Using Broadcast Time Offsets for Multi-Constellation Users in Harsh Environments

As the number of Global Navigation Satellite Systems (GNSS) is increasing, more and more users depend on multi-GNSS Position, Velocity and Timing (PVT) solutions. Each GNSS, however, operates at its own timescale. Therefore, inter-system time offsets (i.e. system X to system Y Timing Offset [XYTO]) are necessary to align the measurements to a common timescale (e.g. GPS-Time). This study analyses the impact of using the XYTO broadcasted by each system (e.g. Galileo to GPS Time Offset [GGTO]) on the PVT accuracy. This accuracy is compared to the PVT accuracy when this time offset is estimated by the receiver (at the expense of one additional satellite). Real world test data have shown that in good visibility conditions, it appears to be better in terms of PVT accuracy to estimate the XYTO by the receiver. However, for a broadcasted XYTO with an accuracy of a few nanoseconds, the position performance while using either the broadcasted XYTO or the estimated XYTO is very similar. In more challenging environments (e.g. urban canyons), a benefit is evident when the XYTO disseminated by the system is used. Due to the low number of available satellites in these types of environments, estimating XYTO by the receiver negatively impacts the effective PDOP, resulting in larger position errors. When two systems are used for which no direct XYTO is (currently) broadcasted by the system (e.g. Galileo and BeiDou), a XYTO can always be obtained by using UTC as a pivot.

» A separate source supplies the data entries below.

Relaxed structures: TiPt

A uniaxial stress strained TiPt along [010]. Positive strain is tensile. The atoms and the rest of the lattice relaxed, so that the only stress is the imposed one.

TiPt (Pmma), relaxed in WC (GPAW):
{"group": "Pmma", "cell": {"a": 4.58, "b": 2.752, "c": 4.832}, "sites": [["Pt", "2f", 0.25, 0.5, 0.3122], ["Ti", "2e", 0.25, 0, 0.8037]]}

TiPt (Pmma), relaxed in SG4 (VASP):
{"group": "Pmma", "cell": {"a": 4.566, "b": 2.742, "c": 4.821}, "sites": [["Pt", "2f", 0.25, 0.5, 0.3138], ["Ti", "2e", 0.25, 0, 0.8042]]}

TiPt (Pmma), relaxed in r2SCAN+rVV10 (VASP):
{"group": "Pmma", "cell": {"a": 4.595, "b": 2.755, "c": 4.845}, "sites": [["Pt", "2f", 0.25, 0.5, 0.3121], ["Ti", "2e", 0.25, 0, 0.8022]]}

TiPt (Pmma), +1.5% uniaxial strain along [010], relaxed in r2SCAN (VASP):
{"group": "Pmma", "cell": {"a": 4.584, "b": 2.805, "c": 4.845}, "sites": [["Pt", "2f", 0.25, 0.5, 0.3116], ["Ti", "2e", 0.25, 0, 0.7997]]}

TiPt (Pmma), +1.5% uniaxial strain along [010], relaxed in PBEsol (VASP):
{"group": "Pmma", "cell": {"a": 4.548, "b": 2.782, "c": 4.808}, "sites": [["Pt", "2f", 0.25, 0.5, 0.3124], ["Ti", "2e", 0.25, 0, 0.8024]]}

TiPt (Pmma), +1.5% uniaxial strain along [010], relaxed in WC (GPAW):
{"group": "Pmma", "cell": {"a": 4.559, "b": 2.793, "c": 4.818}, "sites": [["Pt", "2f", 0.25, 0.5, 0.3116], ["Ti", "2e", 0.25, 0, 0.8022]]}

TiPt (Pmma), +1.5% uniaxial strain along [010], relaxed in SG4 (VASP):
{"group": "Pmma", "cell": {"a": 4.547, "b": 2.783, "c": 4.807}, "sites": [["Pt", "2f", 0.25, 0.5, 0.3132], ["Ti", "2e", 0.25, 0, 0.8026]]}

TiPt (Pmma), +3% uniaxial strain along [010], relaxed in r2SCAN (VASP):
{"group": "Pmma", "cell": {"a": 4.56, "b": 2.846, "c": 4.833}, "sites": [["Pt", "2f", 0.25, 0.5, 0.3113], ["Ti", "2e", 0.25, 0, 0.798]]}

TiPt (Pmma), +3% uniaxial strain along [010], relaxed in PBEsol (VASP):
{"group": "Pmma", "cell": {"a": 4.525, "b": 2.823, "c": 4.795}, "sites": [["Pt", "2f", 0.25, 0.5, 0.3117], ["Ti", "2e", 0.25, 0, 0.8008]]}

TiPt (Pmma), +3% uniaxial strain along [010], relaxed in WC (GPAW):
{"group": "Pmma", "cell": {"a": 4.535, "b": 2.834, "c": 4.805}, "sites": [["Pt", "2f", 0.25, 0.5, 0.3109], ["Ti", "2e", 0.25, 0, 0.8006]]}

TiPt (Pmma), +3% uniaxial strain along [010], relaxed in SG4 (VASP):
{"group": "Pmma", "cell": {"a": 4.527, "b": 2.825, "c": 4.793}, "sites": [["Pt", "2f", 0.25, 0.5, 0.3124], ["Ti", "2e", 0.25, 0, 0.8009]]}

TiPt (Pmma), +4.5% uniaxial strain along [010], relaxed in r2SCAN (VASP):
{"group": "Pmma", "cell": {"a": 4.534, "b": 2.888, "c": 4.822}, "sites": [["Pt", "2f", 0.25, 0.5, 0.3108], ["Ti", "2e", 0.25, 0, 0.796]]}

TiPt (Pmma), +4.5% uniaxial strain along [010], relaxed in PBEsol (VASP):
{"group": "Pmma", "cell": {"a": 4.5, "b": 2.864, "c": 4.784}, "sites": [["Pt", "2f", 0.25, 0.5, 0.3108], ["Ti", "2e", 0.25, 0, 0.7987]]}

TiPt (Pmma), +4.5% uniaxial strain along [010], relaxed in WC (GPAW):
{"group": "Pmma", "cell": {"a": 4.509, "b": 2.876, "c": 4.791}, "sites": [["Pt", "2f", 0.25, 0.5, 0.3101], ["Ti", "2e", 0.25, 0, 0.7989]]}

TiPt (Pmma), +4.5% uniaxial strain along [010], relaxed in SG4 (VASP):
{"group": "Pmma", "cell": {"a": 4.503, "b": 2.866, "c": 4.78}, "sites": [["Pt", "2f", 0.25, 0.5, 0.3115], ["Ti", "2e", 0.25, 0, 0.799]]}

TiPt (Pmma), +4.5% uniaxial strain along [010], relaxed in r2SCAN+rVV10 (VASP):
{"group": "Pmma", "cell": {"a": 4.528, "b": 2.879, "c": 4.807}, "sites": [["Pt", "2f", 0.25, 0.5, 0.3109], ["Ti", "2e", 0.25, 0, 0.7971]]}

TiPt (Pmma), +4.5% uniaxial strain along [010], other dimensions held, relaxed in r2SCAN (VASP):
{"group": "Pmma", "cell": {"a": 4.605, "b": 2.888, "c": 4.856}, "sites": [["Pt", "2f", 0.25, 0.5, 0.311], ["Ti", "2e", 0.25, 0, 0.7949]]}

TiPt (Pmma), +4.5% uniaxial strain along [010], other dimensions held, relaxed in PBEsol (VASP):
{"group": "Pmma", "cell": {"a": 4.569, "b": 2.864, "c": 4.821}, "sites": [["Pt", "2f", 0.25, 0.5, 0.3111], ["Ti", "2e", 0.25, 0, 0.7976]]}

TiPt (Pmma), +4.5% uniaxial strain along [010], other dimensions held, relaxed in WC (GPAW):
{"group": "Pmma", "cell": {"a": 4.58, "b": 2.876, "c": 4.832}, "sites": [["Pt", "2f", 0.25, 0.5, 0.3103], ["Ti", "2e", 0.25, 0, 0.7976]]}

TiPt (Pmma), +4.5% uniaxial strain along [010], other dimensions held, relaxed in SG4 (VASP):
{"group": "Pmma", "cell": {"a": 4.566, "b": 2.866, "c": 4.821}, "sites": [["Pt", "2f", 0.25, 0.5, 0.312], ["Ti", "2e", 0.25, 0, 0.7979]]}
Relaxed structures: In0.1875Ga0.8125P/Al0.125Ga0.875As on AlAs0.75P0.25(110)

Each layer is strained to the substrate's lattice, and an alloy is one quasirandom cell.

Bulk In0.1875Ga0.8125P, strained in its (110) plane (In0.1875Ga0.8125P), relaxed in r2SCAN+rVV10:
{"group": "Pmm2", "cell": {"a": 7.74, "b": 7.941, "c": 11.23}, "sites": [["Ga", "1b", 0, 0.5, 0.9983], ["Ga", "1c", 0.5, 0, 0.0003], ["Ga", "1c", 0.5, 0, 0.5011], ["Ga", "1d", 0.5, 0.5, 0.5002], ["Ga", "1d", 0.5, 0.5, 0.9991], ["Ga", "4i", 0.2562, 0.252, 0.7518], ["Ga", "4i", 0.2566, 0.2518, 0.2469], ["In", "1a", 0, 0, 0.4983], ["In", "1a", 0, 0, 0.9984], ["In", "1b", 0, 0.5, 0.4983], ["P", "2e", 0.261, 0, 0.6335], ["P", "2e", 0.2633, 0, 0.1309], ["P", "2f", 0.2521, 0.5, 0.1232], ["P", "2f", 0.263, 0.5, 0.6314], ["P", "2g", 0, 0.2501, 0.36], ["P", "2g", 0, 0.2617, 0.8686], ["P", "2h", 0.5, 0.2497, 0.8801], ["P", "2h", 0.5, 0.2517, 0.3781]]}

Bulk Al0.125Ga0.875As, strained in its (110) plane (2 Al, 16 As and 14 Ga atoms), relaxed in r2SCAN+rVV10:
32
Lattice="7.9408 0 0 0 11.23 0 0 0 8.0273" pbc="T T T"
Ga 3.972 -0.001 1.004
Al 7.939 0.004 1.002
As 1.985 4.206 1.003
As 5.956 4.207 1.004
Ga 0 5.621 1.006
Ga 3.97 5.621 1.006
As 1.983 9.822 1.003
As 5.957 9.82 1.005
As 0 1.4 3.009
As 3.97 1.399 3.01
Ga 1.986 2.816 3.013
Ga 5.955 2.813 3.013
As 3.971 7.015 3.011
As 7.94 7.016 3.01
Ga 1.987 8.426 3.01
Ga 5.954 8.426 3.01
Ga 3.973 0.003 5.017
Ga 7.939 0.006 5.016
As 1.986 4.208 5.018
As 5.955 4.209 5.017
Ga 0 5.621 5.015
Ga 3.971 5.621 5.015
As 1.985 9.822 5.017
As 5.956 9.82 5.016
As 0.001 1.399 7.024
As 3.969 1.399 7.024
Al 1.984 2.813 7.022
Ga 5.954 2.81 7.022
As 0 7.014 7.024
As 3.97 7.012 7.023
Ga 1.987 8.426 7.024
Ga 5.954 8.425 7.024

A superlattice of the two layers (4 Al, 32 As, 54 Ga, 6 In and 32 P atoms), relaxed in r2SCAN:
128
Lattice="7.9408 0 0 0 11.23 0 0 0 31.5345" pbc="T T T"
P 1.985 4.019 1.008
P 5.955 4.02 1.004
In -0.001 5.562 1.006
In 3.971 5.562 0.999
P 2.079 9.732 1.01
P 5.864 9.731 1.011
In 0 11.176 1
Ga 3.972 11.162 1.039
P 0 1.438 3.036
P 3.971 1.358 2.963
Ga 2 2.737 2.989
Ga 5.942 2.737 2.983
P 0.001 7.081 3.024
P 3.971 7.057 3.035
Ga 2.002 8.404 2.982
Ga 5.941 8.403 2.983
P 1.998 4.213 4.869
P 5.943 4.213 4.866
Ga 0.001 5.592 4.873
Ga 3.971 5.582 4.872
P 1.985 9.85 4.866
P 5.957 9.85 4.867
Ga 0 11.2 4.871
Ga 3.971 11.19 4.874
P 0 1.434 6.708
Ga 5.942 2.74 6.748
P 0 7.079 6.723
P 3.971 7.053 6.712
P 3.971 1.354 6.789
Ga 2 2.739 6.75
Ga 2.003 8.408 6.753
Ga 5.939 8.408 6.753
P 1.985 4.011 8.735
P 5.956 4.011 8.734
P 2.08 9.724 8.733
P 5.862 9.723 8.733
Ga 3.971 11.18 8.734
In 0 5.568 8.753
In 3.971 5.567 8.76
In 0 11.181 8.755
P 3.971 1.346 10.684
Ga 2 2.733 10.713
Ga 5.941 2.733 10.712
Ga 2.004 8.419 10.718
Ga 5.938 8.419 10.718
P 0 1.43 10.806
P 0 7.094 10.775
P 3.971 7.062 10.804
P 1.992 4.221 12.576
P 5.949 4.221 12.576
Ga 0 5.59 12.615
Ga 3.971 5.585 12.645
P 1.985 9.847 12.609
P 5.956 9.847 12.609
Ga 3.971 11.197 12.613
Ga 0 11.202 12.656
P 0 1.434 14.522
P 3.97 1.429 14.487
Ga 1.986 2.782 14.465
Ga 5.955 2.782 14.466
P 0 7.025 14.507
P 3.971 7.032 14.52
Ga 1.986 8.379 14.476
Ga 5.955 8.379 14.475
Ga 3.97 0.048 16.416
Al 0 0.054 16.436
As 1.987 4.233 16.445
As 5.954 4.233 16.447
Ga 0 5.661 16.435
Ga 3.971 5.664 16.442
As 1.982 9.849 16.443
As 5.96 9.85 16.442
As 3.97 1.426 18.446
As 0 1.43 18.454
Ga 1.986 2.848 18.459
Ga 5.954 2.846 18.462
As -0.001 7.047 18.451
As 3.971 7.047 18.456
Ga 1.987 8.464 18.46
Ga 5.954 8.464 18.458
Ga 3.972 0.035 20.46
Ga 7.94 0.037 20.458
As 1.987 4.239 20.468
As 5.954 4.239 20.469
Ga 0 5.652 20.457
Ga 3.97 5.652 20.457
As 1.985 9.854 20.469
As 5.956 9.853 20.467
As 0.002 1.431 22.462
As 3.967 1.427 22.473
Al 1.985 2.843 22.474
Ga 5.954 2.839 22.476
As 0 7.046 22.466
As 3.97 7.046 22.46
Ga 1.987 8.458 22.476
Ga 5.954 8.458 22.476
Ga 3.971 0.032 24.487
Al 7.939 0.037 24.462
As 1.986 4.236 24.483
As 5.954 4.237 24.485
Ga 0 5.648 24.469
Ga 3.97 5.649 24.461
As 1.981 9.853 24.488
As 5.959 9.852 24.488
As 0 1.44 26.454
As 3.969 1.44 26.493
Ga 1.984 2.854 26.505
Ga 5.956 2.851 26.504
As 3.971 7.044 26.458
As 7.939 7.034 26.475
Ga 1.984 8.45 26.495
Ga 5.955 8.449 26.495
Ga 7.939 0.034 28.44
Ga 3.97 5.649 28.448
Ga 3.971 0.033 28.491
As 1.993 4.232 28.532
As 5.947 4.232 28.53
Ga 0 5.651 28.486
As 1.985 9.86 28.496
As 5.955 9.859 28.495
As 0.002 1.443 30.409
As 0 7.106 30.446
As 3.97 7.07 30.414
As 3.965 1.35 30.546
Al 2.003 2.804 30.534
Ga 5.934 2.796 30.53
Ga 2.005 8.492 30.527
Ga 5.936 8.491 30.527

Relaxed crystal structures

YAgTe2 (P3m1), relaxed in HSE06:
{"group": "P3m1", "cell": {"a": 4.471, "c": 7.392}, "sites": [["Y", "1a", 0, 0, 0], ["Te", "1b", "1/3", "2/3", 0.2435], ["Te", "1c", "2/3", "1/3", 0.781], ["Ag", "1c", "2/3", "1/3", 0.4077]]}

CsYTe2 (R-3m), relaxed in HSE06:
{"group": "R-3m", "cell": {"a": 4.548, "c": 26.587}, "sites": [["Cs", "3a", 0, 0, 0], ["Y", "3b", 0, 0, 0.5], ["Te", "6c", 0, 0, 0.2298]]}

YAuTe2 (P3m1), relaxed in HSE06:
{"group": "P3m1", "cell": {"a": 4.514, "c": 7.006}, "sites": [["Y", "1a", 0, 0, 0], ["Te", "1b", "1/3", "2/3", 0.2528], ["Te", "1c", "2/3", "1/3", 0.7708], ["Au", "1c", "2/3", "1/3", 0.3783]]}

YAgTe2 (R3m), relaxed in HSE06:
{"group": "R3m", "cell": {"a": 4.427, "c": 22.834}, "sites": [["Y", "3a", 0, 0, 0], ["Ag", "3a", 0, 0, 0.1419], ["Te", "3a", 0, 0, 0.262], ["Te", "3a", 0, 0, 0.7486]]}

YCuTe2 (P3m1), relaxed in HSE06:
{"group": "P3m1", "cell": {"a": 4.353, "c": 6.95}, "sites": [["Y", "1a", 0, 0, 0], ["Te", "1b", "1/3", "2/3", 0.272], ["Te", "1c", "2/3", "1/3", 0.7584], ["Cu", "1c", "2/3", "1/3", 0.3815]]}

YAgSe2 (P3m1), relaxed in r2SCAN:
{"group": "P3m1", "cell": {"a": 4.196, "c": 6.926}, "sites": [["Y", "1a", 0, 0, 0], ["Se", "1b", "1/3", "2/3", 0.2379], ["Se", "1c", "2/3", "1/3", 0.7897], ["Ag", "1c", "2/3", "1/3", 0.4167]]}

Y3Ag2AuTe6 (P31m), relaxed in HSE06:
{"group": "P31m", "cell": {"a": 7.768, "c": 7.255}, "sites": [["Y", "3c", 0.3294, 0, 0], ["Te", "3c", 0.6664, 0, 0.247], ["Au", "1a", 0, 0, 0.3888], ["Ag", "2b", "1/3", "2/3", 0.404], ["Te", "1a", 0, 0, 0.7687], ["Te", "2b", "1/3", "2/3", 0.7825]]}

Y3Cu2AuTe6 (P31m), relaxed in r2SCAN:
{"group": "P31m", "cell": {"a": 7.622, "c": 6.937}, "sites": [["Y", "3c", 0.3264, 0, 0], ["Te", "3c", 0.6481, 0, 0.2747], ["Au", "1a", 0, 0, 0.3363], ["Cu", "2b", "1/3", "2/3", 0.3876], ["Te", "1a", 0, 0, 0.753], ["Te", "2b", "1/3", "2/3", 0.763]]}

Y3AgCuAuTe6 (P3), relaxed in r2SCAN:
{"group": "P3", "cell": {"a": 7.724, "c": 7.037}, "sites": [["Y", "3d", 0.3252, -0.0014, 0], ["Te", "3d", 0.6471, 0.9844, 0.265], ["Au", "1a", 0, 0, 0.3443], ["Cu", "1b", "1/3", "2/3", 0.3956], ["Ag", "1c", "2/3", "1/3", 0.3919], ["Te", "1a", 0, 0, 0.7566], ["Te", "1b", "1/3", "2/3", 0.7652], ["Te", "1c", "2/3", "1/3", 0.782]]}

Y3AgCuAuTe6 (P3), relaxed in HSE06:
{"group": "P3", "cell": {"a": 7.713, "c": 7.083}, "sites": [["Y", "3d", 0.327, -0.0011, 0], ["Te", "3d", 0.6507, 0.9861, 0.2596], ["Au", "1a", 0, 0, 0.3635], ["Cu", "1b", "1/3", "2/3", 0.3987], ["Ag", "1c", "2/3", "1/3", 0.3951], ["Te", "1a", 0, 0, 0.762], ["Te", "1b", "1/3", "2/3", 0.7673], ["Te", "1c", "2/3", "1/3", 0.7823]]}

Y3AgCuAuTe6 (P3m1), relaxed in HSE06:
{"group": "P3m1", "cell": {"a": 4.409, "c": 22.182}, "sites": [["Y", "1a", 0, 0, 0], ["Te", "1c", "2/3", "1/3", 0.0846], ["Ag", "1a", 0, 0, 0.1464], ["Te", "1a", 0, 0, 0.2702], ["Y", "1c", "2/3", "1/3", 0.3436], ["Te", "1b", "1/3", "2/3", 0.43], ["Au", "1c", "2/3", "1/3", 0.4818], ["Te", "1c", "2/3", "1/3", 0.6039], ["Y", "1b", "1/3", "2/3", 0.6772], ["Te", "1a", 0, 0, 0.7655], ["Cu", "1b", "1/3", "2/3", 0.8098], ["Te", "1b", "1/3", "2/3", 0.9261]]}

Y3AgCuAuTe6 (Cm), relaxed in HSE06:
{"group": "Cm", "cell": {"a": 16.041, "b": 13.003, "c": 7.751, "beta": 115.04}, "sites": [["Y", "2a", 0, 0, 0], ["Y", "4b", 0.0001, 0.3335, 0.0018], ["Y", "2a", 0.2576, 0, 0.3072], ["Y", "4b", 0.2608, 0.3311, 0.3099], ["Ag", "2a", 0.3311, 0, 0.74], ["Cu", "4b", 0.3371, 0.3297, 0.7284], ["Ag", "2a", 0.6016, 0, 0.334], ["Au", "4b", 0.6022, 0.3317, 0.3033], ["Te", "2a", 0.1396, 0, 0.5295], ["Te", "4b", 0.1553, 0.3277, 0.5519], ["Te", "2a", 0.4039, 0, 0.128], ["Te", "4b", 0.3963, 0.3329, 0.0969], ["Te", "2a", 0.6461, 0, 0.0124], ["Te", "4b", 0.6476, 0.3335, -0.0033], ["Te", "2a", 0.8895, 0, 0.5799], ["Te", "4b", 0.8951, 0.3306, 0.5787]]}

Y3AgCuAuTe6 (P1), relaxed in HSE06:
{"group": "P1", "cell": {"a": 7.644, "b": 7.644, "c": 7.8, "alpha": 99.32, "beta": 70.97, "gamma": 119.99}, "sites": [["Y", "1a", 0.997, 0, 0.01], ["Y", "1a", 0.3384, 0.6758, 0.0175], ["Y", "1a", 0.6707, 0.3315, 1.0172], ["Cu", "1a", 0.8625, 0.0013, 0.4244], ["Au", "1a", 0.1998, 0.6718, 0.4264], ["Ag", "1a", 0.527, 0.334, 0.4406], ["Te", "1a", 0.7438, 0.0032, 0.7813], ["Te", "1a", 0.0746, 0.6659, 0.7952], ["Te", "1a", 0.4077, 0.339, 0.8081], ["Te", "1a", 0.2362, 0.0022, 0.2765], ["Te", "1a", 0.9145, 0.3246, 0.2759], ["Te", "1a", 0.5925, 0.679, 0.2763]]}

In this way the broadcasted time offsets of each system with respect to UTC are used to acquire XYTO. Real world test data have shown that for both the combination GPS and Galileo as well as the combination Galileo and BeiDou, using UTC as a pivot is a viable option. In open-sky conditions, using the XYTO computed using UTC as a pivot results in a very similar position accuracy compared to the position accuracy while using the XYTO estimated by the receiver.